Sorry, cheap gag - the spuds are now sourced from British farmers, thereby reducing food miles. Bandwagon jumping? Don't be daft; it's a good thing. However, as I watched the ad, I could feel the horsemen of the apocalypse breathing down my neck. Someone has messed with the sacred rules of the long-running campaign.
Such campaigns are like fairy tales and soap operas. They have a precisely defined idea, rigid rules, an unchanging format and only the specific context will change. What starts with 'once upon a time' always ends with 'happily ever after'. We know the rules, and they make long-running campaigns so familiar and comforting. It is why people go ballistic when anyone tries to change Radio 4. Mess with The Archers' theme tune and the world topples on its axis. The same goes for the long-running campaign.

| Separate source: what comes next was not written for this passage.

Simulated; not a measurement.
{"material": "amorphous Zn₅₃Ga₃₈Hf₉ oxide", "nominal_atomic_percent": {"Ga": 16.67, "Hf": 3.95, "O": 56.14, "Zn": 23.25}, "how_its_cells_were_made": "The learned potential PET-MAD-S 1.6 cooled 6 melts of about 99 atoms (starting temperature 2900 to 3200 K) at 64 to 71 K/ps, with its pressure corrected to DFT's, to 45% of their starting temperature, and then to 300 K in a few ps. VASP, in r²SCAN+rVV10 without spin, then relaxed each glass's atoms and volume at 0 K. Springs kept the hot anions from pairing. So fast a quench leaves more disorder than a real glass has, and the composition may really crystallise or unmix.", "cell": "Number 6 of 6. One cell's values scatter about the glass's.", "atoms_in_the_cell": {"Ga": 16, "Hf": 4, "O": 55, "Zn": 23}, "structure": {"method": "A learned potential's quench, last relaxed in r²SCAN+rVV10 by our DFT code.", "cubic_cell_side_angstrom": 10.668, "positions_angstrom": {"Ga": [[4.9, 7.12, 7.29], [0.69, 1.8, 1.26], [1.52, 0.58, 8.83], [10.54, 1.33, 4.38], [6.45, 6.36, 1.16], [5.75, 1.26, 3.74], [7.21, 4.95, 7.16], [5.51, 7.07, 4.2], [9.07, 4.23, 4.34], [10.25, 5.41, 8.35], [7.06, 9.35, 10.31], [8.76, 3.91, 1.34], [0.09, 9.6, 2.41], [7.29, 1.76, 6.72], [3.69, 4.24, 4.43], [2.54, 0.57, 3.37]], "Hf": [[4.77, 3.43, 8.41], [1.26, 5.1, 2.1], [4.75, 10.44, 7.98], [4.26, 0.65, 0.49]], "O": [[5.08, 5.28, 0.71], [0.53, 9.17, 0.72], [9.92, 2.85, 5.16], [9.93, 10.56, 5.24], [6.78, 3.21, 7.78], [5.93, 7.81, 5.86], [8.46, 5.81, 8.16], [8.81, 8.62, 6.55], [5.14, 5.36, 4.53], [3.97, 8.09, 4.01], [5.52, 5.44, 7.75], [0.28, 1.2, 10.2], [8.0, 3.54, 2.99], [0.54, 4.87, 6.82], [6.67, 2.2, 5.03], [0.02, 6.21, 1.05], [8.2, 2.62, 0.17], [8.49, 9.35, 9.17], [7.98, 10.04, 1.12], [10.49, 3.82, 9.19], [10.44, 0.78, 2.55], [5.8, 0.01, 9.91], [1.68, 1.63, 4.6], [3.52, 3.73, 6.19], [2.36, 3.98, 0.78], [5.14, 8.5, 8.44], [6.53, 0.11, 7.04], [2.07, 4.95, 3.98], [1.55, 2.03, 7.73], [10.58, 3.43, 1.68], [3.19, 0.14, 9.42], [6.23, 7.8, 0.06], [4.1, 0.65, 4.28], [1.74, 9.54, 3.33], [5.71, 1.17, 1.89], [3.11, 6.95, 6.86], [0.84, 7.7, 5.75], [0.07, 7.1, 8.84], [9.44, 8.5, 3.13], [7.77, 4.92, 5.44], [2.58, 6.58, 1.66], [3.1, 4.56, 8.88], [2.49, 1.26, 1.62], [6.57, 10.12, 4.15], [2.7, 7.43, 9.66], [4.01, 9.46, 1.13], [6.68, 7.3, 2.82], [0.59, 9.78, 8.27], [4.59, 2.58, 10.25], [3.52, 9.79, 6.52], [8.13, 5.63, 1.12], [9.04, 1.58, 7.54], [4.39, 1.74, 7.51], [10.18, 5.52, 3.63], [4.62, 3.15, 3.22]], "Zn": [[10.02, 8.61, 5.03], [1.06, 7.43, 0.03], [9.28, 2.26, 9.34], [9.28, 6.75, 2.27], [4.33, 8.28, 10.25], [1.65, 3.55, 9.65], [7.47, 9.15, 2.75], [7.23, 9.35, 5.89], [10.08, 9.82, 10.06], [4.38, 3.57, 1.33], [9.68, 10.36, 7.17], [8.85, 7.71, 8.22], [0.01, 2.89, 6.94], [2.88, 1.84, 6.17], [6.42, 3.98, 4.11], [0.75, 5.89, 5.13], [7.4, 1.19, 1.02], [2.51, 5.13, 7.09], [3.03, 8.3, 2.31], [4.77, 9.64, 4.97], [3.37, 5.78, 10.57], [2.58, 8.33, 5.4], [1.62, 7.95, 7.94]]}}, "density": {"method": "The volume that VASP's r²SCAN+rVV10 gave after the learned potential's quench.", "known_error": "It was 4% from the measured density (root mean square) in 45 oxide glasses and dense films.", "g_per_cm3": 5.76}, "thermal_conductivity": {"method": "Calculated by the harmonic theory of Allen and Feldman, in r²SCAN+rVV10 without spin, by our plane-wave PAW DFT code. That relaxed the cell's atoms again at its volume, to 0.003 eV/Å, and found its force constants by perturbation theory, at 500 eV and Γ. They were interpolated to 4×4×4 wavevectors, with the long-ranged forces of the Born charges. A mode's diffusivity sums its couplings to the others by the heat flux, and we gave that sum's delta function a Gaussian's standard deviation of 1 meV, which is four spacings of the lower half of the modes. The modes have Bose–Einstein statistics, and the structure is frozen at every temperature. Anharmonicity, the long free paths of sound waves, any electrons' heat and a film's interfaces are left out.", "known_error": "It usually reads low, and it failed its check on films. For about 55 bulk oxide glasses at room temperature, it gave a median 0.8 of the measured value, and 0.65 to 1.1 for eight in ten. About a quarter of those were measured as diffusivities, which we multiplied by our own heat capacities. For 19 oxide and nitride films the median was 0.8 too, but that range was 0.5 to 1.6, and it predicted the changes between one laboratory's films no better than assuming none. In–Zn and In–Ga–Zn oxides read 0.45 to 0.75, and no oxide of Hf or Zr could be checked. Other temperatures are nearly unchecked, and the cold values can be much lower still, as Si₃N₄'s was at 100 K.", "at_300_k_w_per_m_k": 0.736, "along_x_y_and_z_at_300_k_w_per_m_k": [0.702, 0.745, 0.76], "by_temperature_w_per_m_k": {"100 K": 0.445, "150 K": 0.565, "200 K": 0.644, "250 K": 0.698, "300 K": 0.736, "400 K": 0.783, "500 K": 0.808, "600 K": 0.824}}, "dielectric_response": {"method": "Perturbation theory in r²SCAN+rVV10 by our DFT code, on a shifted 2×2×2 mesh, with the ions' part from the harmonic modes at Γ. One soft mode can dominate that part in a cell.", "known_error": "These weren't themselves checked against measurements. In 356 oxide cells both constants were a median 2% above those of a method in VASP, whose static constant erred by about 25% against measured oxides. That one was 1.6 to 1.8 times too high for five of nine films with much La or Zr, and only 0.4 to 0.6 of the four highest measured constants, those of Nb₂O₅, SrTa₂O₆, LaLuO₃ and a bismuth borate.", "electronic_dielectric_constant": 3.81, "static_dielectric_constant": 13.4, "mean_born_charges_e": {"Ga": 2.86, "Hf": 4.78, "O": -2.06, "Zn": 2.11}}, "run_times": ["r²SCAN+rVV10 relaxation, perturbation theory with a field and Allen–Feldman sums in our DFT code (98 atoms): 578 s on 16 vCPUs (AMD EPYC)."]}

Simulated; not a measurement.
{"step": "cyclo[CCCCHCHCH]* → CCHCHCHCC*", "face": "Mo(321)", "about": "Part of a network of reactions for the thermal atomic layer deposition of Mo on itself. The slab was cut from the crystal at rev-vdW-DF2's lattice (a = 3.149 Å), and is 8.2 Å thick, with its lowest 45% of atoms held. It has narrow (110) terraces, between close-packed steps. In rev-vdW-DF2's tests of this slab with Cl, CO and an adatom, a finer k-mesh than the energies' moved an energy of adsorption by up to 0.02 eV (0.9%), a wider cell (where the site was the same) by 0.010 eV (0.5%), and more held layers by 0.007 eV (0.4%), where the percentages are of those energies' mean size.", "method": "Plane-wave PAW DFT in our DFT code. rev-vdW-DF2 made the structures and vibrations, from starts that learned potentials proposed, and r²SCAN+rVV10, optB88-vdW and RPBE are single points on those structures. optB88-vdW is close kin to rev-vdW-DF2, so their agreement shows little, and RPBE has no dispersion, so it binds large fragments too weakly. A star marks what is adsorbed. Each fragment is alone in its cell on a clean face, where a film that grows is crowded and rough. Energies are electronic, with no zero-point energy unless they say so. The slab is Mo66, with its lowest 30 atoms held, in a cell of 1.11 nm² by 25 Å, with a dipole correction. Its k-mesh is 2×2 shifted for structures and 3×3 for energies, which are extrapolated from a Gaussian smearing of 0.2 eV. Each energy had a search for lower electronic states. rev-vdW-DF2's also tested for a magnet, and the other methods have spin only where it found one. Reactants and products are each at their lowest found, and apart, from runs that aren't among those timed here. Atoms count as bonded within 1.22 times the sum of their covalent radii plus 0.1 Å, and hollows of different stacking aren't told apart.", "search": "The learned potential PET-MAD began 18 scans and 40 guesses with the bonds half made, and refined the lowest, which it also tried at 24 other places. Another learned potential climbed from 32 copies of the lowest tops. DFT tried 2 of the lowest paths, and a lower one may exist. Moves between sites and conformers are taken to be faster than the step. One calculator jumped between all these structures, which is the likely cause of any warning on its trajectory's energy.", "known_errors": ["Against 15 barriers of small molecules on Ru, Rh, Ir and NiAl, derived from measurements (three are those of functionals that match molecular beams, one of them RPBE), the mean absolute error was 0.41 eV (46% of the mean size) in rev-vdW-DF2, 0.50 (55%) in r²SCAN+rVV10, 0.35 (39%) in optB88-vdW and 0.16 (18%) in RPBE. On average rev-vdW-DF2 put the 7 from the gas 0.56 eV (77%) too low, the 5 splittings on the surface 0.29 eV (31%) too low and the 3 recombinations 0.28 eV (22%) too high. In rev-vdW-DF2, 29 differences between them of over 0.2 eV (0.87 on average) were 58% off, and 86% had the right sign. So rev-vdW-DF2 missed our pass mark (0.2 eV and 25%, with differences under 50% off and 85% right in sign). RPBE met it. Trends between faces are barely tested. No measured case had a halogen, a precursor or a large ligand, or was on Mo or a silicide.", "A random 162 steps were searched again on PET-MAD alone, about three times as hard and from another seed. In rev-vdW-DF2 its top was over 0.1 eV lower (about 14% of a typical barrier) in 24, and that much higher in 11. Only 10 of the lower ones were converged saddles that lead to the products, and those were at most 0.5 eV lower.", "As a test of the program alone, VASP made r²SCAN+rVV10 single points on the same structures for 83 steps of smaller fragments without spin. Its barriers differed from our DFT code's by a mean 0.003 eV (0.5% of their mean size), and by at most 0.01."], "outcome": "The top is a saddle that was converged on DFT's forces, with a negative curvature along its mode. DFT relaxations from its two sides gave the structures before and after it.", "top_above_the_reactants_eV": {"rev-vdW-DF2": 0.5, "r²SCAN+rVV10": 0.52, "optB88-vdW": 0.53, "RPBE": 0.54, "range": "0.04 eV, 8% of their mean size (0.03 eV without RPBE)"}, "reaction_energy_eV": {"rev-vdW-DF2": -0.93, "r²SCAN+rVV10": -1.01, "optB88-vdW": -0.93, "RPBE": -0.9, "range": "0.11 eV, 12% of their mean size (0.08 eV without RPBE)", "signs": "agree"}, "rates": {"about": "By transition-state theory, at kT/h over the highest in free energy of the top and the two sides, with no tunnelling, diffusion or count of equivalent paths. Where two fragments meet, a constant is per site, and is to be multiplied by both coverages. The adsorbate's atoms vibrate harmonically on a rigid slab, with imaginary modes and those under 50 cm⁻¹ raised to that, which understates the entropy of what is loosely bound.", "°C": [200, 300, 400], "forward": {"rev-vdW-DF2_zero_point_change_to_the_top_eV": -0.05, "rev-vdW-DF2_prefactor_over_the_top_at_300_°C_per_s": "6.3e+12", "log10_rate_constant_per_s": {"rev-vdW-DF2": [7.9, 8.8, 9.4], "r²SCAN+rVV10": [7.8, 8.7, 9.3], "optB88-vdW": [7.6, 8.5, 9.2], "RPBE": [7.5, 8.5, 9.2], "range": [0.4, 0.3, 0.2], "range_without_RPBE": [0.3, 0.3, 0.2]}}, "backward": {"rev-vdW-DF2_zero_point_change_to_the_top_eV": -0.04, "rev-vdW-DF2_prefactor_over_the_top_at_300_°C_per_s": "8.8e+12", "log10_rate_constant_per_s": {"rev-vdW-DF2": [-2.0, 0.6, 2.5], "r²SCAN+rVV10": [-2.9, -0.1, 1.9], "optB88-vdW": [-2.3, 0.4, 2.3], "RPBE": [-2.1, 0.6, 2.4], "range": [0.9, 0.7, 0.6], "range_without_RPBE": [0.9, 0.7, 0.6]}}}, "in_rev-vdW-DF2": {"apart": {"cyclo[CCCCHCHCH]*": "C to 3 Mo (×2); C to 1 Mo (×2); C to 2 Mo; C to 4 Mo", "CCHCHCHCC*": "C to 3 Mo; C to 4 Mo (×2); C to 1 Mo (×2); C to 2 Mo"}, "along_the_path": {"before": {"eV_against_the_top_on_the_structures_mesh": -0.52, "parting_C1–C2_Å": 1.43, "bonded": "C to 3 Mo (×2); C to 1 Mo (×2); C to 2 Mo; C to 4 Mo"}, "top": {"eV_against_the_top_on_the_structures_mesh": 0.0, "parting_C1–C2_Å": 2.07, "bonded": "C to 3 Mo; C to 4 Mo (×2); C to 1 Mo (×3)"}, "after": {"eV_against_the_top_on_the_structures_mesh": -0.02, "parting_C1–C2_Å": 2.32, "bonded": "C to 3 Mo; C to 4 Mo (×2); C to 1 Mo (×3)"}}, "at_the_top": {"bonds_to_the_slab_Å": {"C1–Mo(s)": [2.02, 2.08, 2.16], "C2–Mo(s)": [2.11, 2.25, 2.27, 2.46], "C3–Mo(s)": [2.22], "C5–Mo(s)": [2.6], "C7–Mo(s)": [2.22], "C9–Mo(s)": [2.31, 2.36, 2.44, 2.45]}, "own_bonds_Å": {"C2–C3": 1.46, "C3–H4": 1.1, "C3–C5": 1.45, "C5–H6": 1.09, "C5–C7": 1.44, "C7–H8": 1.09, "C1–C9": 1.42, "C7–C9": 1.46}, "bader_charge_e": -2.32, "bader_charges_e": {"C1": -0.76, "C2": -0.73, "C3": -0.17, "H4": 0.04, "C5": -0.13, "H6": 0.04, "C7": -0.17, "H8": 0.04, "C9": -0.47}, "work_function_eV": {"clean": 4.45, "with_it": 4.12}, "d_band_centre_of_the_bonded_atoms_when_clean_eV": -0.2, "largest_move_of_a_slab_atom_Å": 0.18, "wavenumbers_cm-1": "135i 160 200 273 288 333 391 408 453 522 534 610 659 699 811 862 908 972 1063 1152 1226 1268 1311 1371 3009 3036 3061", "structure_Å": "C1 0.00 0.00 0.23; C2 -2.03 0.37 0.27; C3 -2.26 -0.22 1.58; H4 -2.91 0.31 2.29; C5 -1.60 -1.40 2.09; H6 -2.01 -1.79 3.03; C7 -0.36 -1.97 1.65; H8 0.21 -2.62 2.33; C9 0.25 -1.37 0.47; Mo(s) -1.10 -0.77 -1.46; Mo(s) -0.24 1.82 -0.60; Mo(s) 1.86 -0.19 -0.70; Mo(s) -3.11 1.15 -1.37; Mo(s) -3.24 -1.53 0.07; Mo(s) -1.22 -3.29 0.09; Mo(s) 0.92 -2.61 -1.43"}}, "doubts": ["Some of these results are doubtful; see the notes after them."], "notes_on_the_results": {"doubts": ["The minimum just after the top is shallow, and lies 1.41 eV above the state of the product. The way on from there wasn't followed, so the barrier may be too low."]}, "run_times": ["a search for a fragment's poses with the learned potential PET-MAD (75 atoms): 905 s on 16 vCPUs (Intel Xeon).", "a search for a step's saddles with the learned potential PET-MAD (75 atoms): 391 s on 16 vCPUs (AMD EPYC).", "rev-vdW-DF2 search for a saddle and its ends in our DFT code, with the learned potential PET-MAD choosing the steps (75 atoms): 484 s on 16 vCPUs (AMD EPYC).", "rev-vdW-DF2 relaxation of a slab in our DFT code (66 atoms): 29 s on 16 vCPUs (AMD EPYC).", "rev-vdW-DF2 single point on a slab in our DFT code, with a search for lower electronic states, 3 runs (66 to 75 atoms): 16 to 440 s each on 16 vCPUs (AMD EPYC).", "r²SCAN+rVV10 single point on a slab in our DFT code, with a search for lower electronic states, 2 runs (66 to 75 atoms): 117 to 177 s each on 16 vCPUs (AMD EPYC).", "optB88-vdW single point on a slab in our DFT code, with a search for lower electronic states, 2 runs (66 to 75 atoms): 36 to 53 s each on 16 vCPUs (AMD EPYC).", "RPBE single point on a slab in our DFT code, with a search for lower electronic states, 2 runs (66 to 75 atoms): 34 to 75 s each on 16 vCPUs (AMD EPYC, Intel Xeon).", "searches for saddles and their ends with a learned potential, and not DFT (75 atoms): 36 s on one shared H100.", "rev-vdW-DF2 force constants of an adsorbate by finite differences in our DFT code, 2 runs (75 atoms): 541 to 809 s each on 16 vCPUs (AMD EPYC, Intel Xeon)."]}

No agency can touch Abbott Mead Vickers when it comes to such campaigns. They are what the agency has always done. In fact, the agency's positioning is a kind of long-running campaign in its own right. You can bet that it has a healthy bank balance as proof of effectiveness.
So, I downloaded the new Walkers ad and sat back to enjoy Gary nicking some old dear's crisps and getting away with it, for that is how things are meant to be. But hell's bells, what's all this? Gary has been dropped into some all-singing slapstick number, and my brain is screaming: 'Steal the spuds, fleece the farmers, do what you're supposed to do Gary!' It was all wrong, like the day Sinbad from Brookie turned up in Corrie.
We can either be totally unexpected, such as Cadbury Dairy Milk's Gorilla, or completely expected, such as Walkers' Lineker. People respond to the surprise of the new and the comfort of the familiar. The reason Britons no longer believe ads are better than the programmes is because so few of us have the guts to be one or the other, and end up stuck in between.
Spookily enough, a flood of biblical proportions forced Walkers to delay this ad. Coincidence or divine retribution, what do you think?